Since the war of 1999 Serbia's southern province has been under the jurisdiction of the UN. Some 90% of its 2m people are ethnic Albanians who want nothing short of independence. Yet, ever since Mr Ahtisaari began his talks last February, Mr Kostunica has been repeating that Kosovo will never be independent. Now it seems he may have been playing a cleverer hand than some have thought.
What seems to be happening is that his government, the Kosovo Albanians and the outside powers involved (the “Contact Group”) are moving towards a messy and perhaps temporary solution. The scenario goes as follows. With Serbia holding an election in December, Mr Ahtisaari puts off presenting a final version of his plan to the UN Security Council. When he does so, it will suggest that Kosovo becomes independent but with limits placed on its sovereignty for some years to come. An EU team is in Pristina planning a mission to take over from the present UN one, which will be wound up. The EU is planning a similar set-up to the way Bosnia has been run since 1995. A post will be created called, probably, the International Civilian Representative, who will at the same time represent the EU. As in Bosnia, the job will come with considerable powers to intervene in the running of Kosovo. The NATO-led force now in place will remain.
Right now, says Enver Hoxhaj, a member of the Kosovo Albanian negotiating team, “The real talks have...begun. They are not between Pristina and Belgrade, but between the members of the Contact Group.” The key ones are the Americans and the British, who support independence, and the Russians, who do not. Trade-offs between them are being proposed, some involving issues unrelated to the Balkans, such as Iran. But what is expected to be agreed by the end of March is a new UN resolution that avoids using the word “independence”. At this point Kosovo's parliament will declare independence unilaterally. Some, perhaps most, countries will recognise the new state—but others, including Serbia, will not.

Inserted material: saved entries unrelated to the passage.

Relaxed structures: In5Bi2Te

One point defect at a time was put into In5Bi2Te: Te vacancy; Bi-on-Te antisite. The perfect cell has 32 atoms. Its lattice was held, and the atoms relaxed.

In5Bi2Te (Fmm2), relaxed in r2SCAN+D3(BJ):
{"group": "Fmm2", "cell": {"a": 11.368, "b": 12.178, "c": 6.689}, "sites": [["Bi", "8b", 0.25, 0.25, 0.1143], ["In", "4a", 0, 0, 0.4082], ["In", "8c", 0, 0.2461, 0.3634], ["In", "8d", 0.2417, 0, 0.2012], ["Te", "4a", 0, 0, 0.8648]]}

A neutral Te vacancy in In5Bi2Te (Fmm2), 32-atom cell, relaxed in r2SCAN:
{"group": "Imm2", "cell": {"a": 11.454, "b": 12.278, "c": 13.507}, "sites": [["Bi", "8e", 0.2446, 0.2528, 0.4191], ["Bi", "8e", 0.2497, 0.2466, 0.6722], ["In", "2a", 0, 0, 0.3197], ["In", "2a", 0, 0, 0.8803], ["In", "2b", 0, 0.5, 0.0658], ["In", "2b", 0, 0.5, 0.5506], ["In", "4c", 0.2277, 0, 0.7308], ["In", "4c", 0.2294, 0, 0.9907], ["In", "4c", 0.2375, 0.5, 0.9632], ["In", "4c", 0.2404, 0, 0.2182], ["In", "4d", 0, 0.2413, 0.7866], ["In", "4d", 0, 0.2478, 0.2851], ["In", "4d", 0, 0.2513, 0.0322], ["In", "4d", 0, 0.2525, 0.5391], ["Te", "2a", 0, 0, 0.5425], ["Te", "2b", 0, 0.5, 0.2867], ["Te", "2b", 0, 0.5, 0.7829]]}

A neutral Te vacancy in In5Bi2Te (Fmm2), 32-atom cell, relaxed in PBEsol:
{"group": "Imm2", "cell": {"a": 11.358, "b": 12.01, "c": 13.321}, "sites": [["Bi", "8e", 0.246, 0.2495, 0.052], ["Bi", "8e", 0.247, 0.2518, 0.301], ["In", "2a", 0, 0, 0.1293], ["In", "2a", 0, 0, 0.5654], ["In", "2b", 0, 0.5, 0.3818], ["In", "2b", 0, 0.5, 0.892], ["In", "4c", 0.2254, 0, 0.7215], ["In", "4c", 0.2389, 0.5, 0.4821], ["In", "4c", 0.2415, 0, 0.4682], ["In", "4c", 0.2418, 0, 0.2318], ["In", "4d", 0, 0.2355, 0.6844], ["In", "4d", 0, 0.2428, 0.4371], ["In", "4d", 0, 0.247, 0.1848], ["In", "4d", 0, 0.2542, 0.9324], ["Te", "2a", 0, 0, 0.9036], ["Te", "2b", 0, 0.5, 0.1587], ["Te", "2b", 0, 0.5, 0.6635]]}

A neutral Te vacancy in In5Bi2Te (Fmm2), 32-atom cell, relaxed in r2SCAN+D3(BJ):
{"group": "Imm2", "cell": {"a": 11.368, "b": 12.178, "c": 13.378}, "sites": [["Bi", "8e", 0.2432, 0.252, 0.0423], ["Bi", "8e", 0.2489, 0.2459, 0.7899], ["In", "2a", 0, 0, 0.1412], ["In", "2a", 0, 0, 0.5775], ["In", "2b", 0, 0.5, 0.3952], ["In", "2b", 0, 0.5, 0.9098], ["In", "4c", 0.2261, 0, 0.7287], ["In", "4c", 0.2307, 0, 0.4701], ["In", "4c", 0.2371, 0.5, 0.4966], ["In", "4c", 0.2401, 0, 0.2423], ["In", "4d", 0, 0.2399, 0.6732], ["In", "4d", 0, 0.2466, 0.4281], ["In", "4d", 0, 0.2469, 0.1769], ["In", "4d", 0, 0.2536, 0.9212], ["Te", "2a", 0, 0, 0.9165], ["Te", "2b", 0, 0.5, 0.1724], ["Te", "2b", 0, 0.5, 0.6757]]}

A neutral Bi-on-Te antisite in In5Bi2Te (Fmm2), 32-atom cell, relaxed in r2SCAN:
32
Lattice="-6.774 -6.139 -5.7025 6.7324 6.139 -5.7516 6.7324 -6.139 -5.7516" pbc="T T T"
In 5.505 -6.139 -14.564
Bi 0.747 -9.191 -11.696
Bi 0.747 -3.087 -11.696
Bi 4.13 -3.07 -11.708
Bi 7.501 -3.052 -11.694
In 3.54 -6.139 -11.623
In 9.195 -3.106 -8.85
Te 9.204 0 -8.85
In -0.939 -9.242 -8.813
In 2.437 -9.165 -8.826
Te -0.852 -6.139 -8.814
In 2.192 -6.139 -8.825
Te 5.9 -6.139 -8.838
In 2.437 -3.113 -8.826
In -0.939 -3.036 -8.813
In 5.827 -3.025 -8.838
Bi 2.293 0 -8.825
In 5.361 0 -8.836
In 0.2 0 -6.052
In 6.879 0 -6.112
In -3.234 -6.139 -5.964
In 3.56 -6.139 -6.036
Bi -2.602 -3.069 -5.957
Bi 4.151 -3.07 -5.955
Bi 4.151 3.07 -5.955
Bi 0.768 -3.087 -5.943
In 3.519 0 -5.943
In -6.553 -6.139 -5.831
In 0.127 -6.139 -5.82
In -0.906 -3.114 -3.086
In 2.463 -3.033 -3.099
In 2.264 0 -3.098

A neutral Bi-on-Te antisite in In5Bi2Te (Fmm2), 32-atom cell, relaxed in PBEsol:
32
Lattice="-6.6812 -6.0051 -5.6548 6.64 6.0051 -5.7032 6.64 -6.0051 -5.7032" pbc="T T T"
In 5.221 -6.005 -14.441
Bi 0.838 -8.995 -11.582
Bi 0.838 -3.016 -11.582
Bi 4.17 -3.011 -11.622
Bi 7.499 -2.989 -11.613
In 3.337 -6.005 -11.515
In 2.646 -8.965 -8.752
In 2.008 -6.005 -8.75
Te 5.648 -6.005 -8.763
In 2.646 -3.046 -8.752
In 9.271 -3.048 -8.776
In 5.96 -2.932 -8.764
Bi 2.068 0 -8.75
In 5.123 0 -8.761
Te 8.872 0 -8.775
In -0.706 -9.064 -8.74
Te -1.001 -6.005 -8.739
In -0.706 -2.946 -8.74
In 6.659 0 -6.07
In 3.357 -6.005 -5.995
In 0.038 0 -5.996
In -3.313 -6.005 -5.934
Bi -2.47 -2.994 -5.919
Bi 0.859 -3.016 -5.91
Bi 4.191 -3.011 -5.894
In 3.348 0 -5.873
Bi 4.191 3.011 -5.894
In -0.001 -6.005 -5.76
In -0.68 -3.073 -3.061
In 2.631 -2.957 -3.073
In 2.062 0 -3.071
In 0.059 0 -0.131

A neutral Bi-on-Te antisite in In5Bi2Te (Fmm2), 32-atom cell, relaxed in r2SCAN+D3(BJ):
32
Lattice="-6.7096 -6.0889 -5.6594 6.6683 6.0889 -5.708 6.6683 -6.0889 -5.708" pbc="T T T"
In 5.457 -6.089 -14.454
Bi 0.751 -9.119 -11.605
Bi 0.751 -3.059 -11.605
Bi 4.102 -3.046 -11.619
Bi 7.44 -3.03 -11.609
In 3.511 -6.089 -11.532
In 2.4 -9.084 -8.759
In 2.177 -6.089 -8.758
Te 5.822 -6.089 -8.771
In 2.4 -3.094 -8.759
In 9.09 -3.085 -8.783
In 5.755 -2.994 -8.771
Bi 2.263 0 -8.758
In 5.326 0 -8.769
Te 9.095 0 -8.783
In -0.947 -9.173 -8.747
Te -0.864 -6.089 -8.747
In -0.947 -3.005 -8.747
In 6.828 0 -6.067
In 3.531 -6.089 -5.994
In 0.203 0 -6.005
In -3.189 -6.089 -5.922
Bi 0.772 -3.059 -5.901
Bi -2.567 -3.043 -5.911
Bi 4.122 -3.046 -5.911
In 3.501 0 -5.895
Bi 4.122 3.046 -5.911
In -6.485 -6.089 -5.789
In 0.14 -6.089 -5.775
In -0.914 -3.095 -3.063
In 2.422 -3.004 -3.075
In 2.252 0 -3.074

Relaxed structures from a DFT study of the reaction O-MoCl4* + Si2H6 → O-MoHCl3* + SiH2(SiH3)Cl (ligand swap with a co-reactant; following O-H* + MoCl5 → O-MoCl4* + HCl; the grafted Mo is bonded to one O of the surface) on α-cristobalite SiO2(101) with 4.9 single silanols per nm²

They can include metastable forms and reference structures, such as a clean host or a free molecule. Learned potentials proposed many of the starting structures, and made any amorphous part.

Kosovo's Albanians will be happy with this—but they will have a bitter pill to swallow too. The Serb-inhabited north of Kosovo (north Mitrovica and beyond) will ignore independence and continue to operate as it does now—which is, in effect, as part of Serbia. Whether Serbs in the rest of Kosovo then choose to flee depends on what happens. In the long run Mr Kostunica may hope for a formal partition. Some Albanians would like that, but only if they get Albanian-inhabited parts of south Serbia in exchange. Partition, sighs one diplomat, is “the love that dares not speak its name”. If Kosovo can be partitioned, why not Macedonia and Bosnia?
Kosovo Albanian politicians seem curiously resigned to losing control of the north. Many think that, in the long run, Serbia will be forced to recognise the new Kosovo's territorial integrity as the price it has to pay to join the EU. In the short run, it is fashionable also to refer to the Irish precedent. Until 1999 the Irish Republic claimed the whole island of Ireland under its constitution, but it did not act on it. A future Serbia, with Kosovo still enshrined in its constitution, could take the same approach. If it does not, says Milica Delevic-Djilas, head of Perspektiva, a new think-tank meant to produce ideas about the Balkans and European integration, “It's the end of regional co-operation and of our aspirations for the EU.”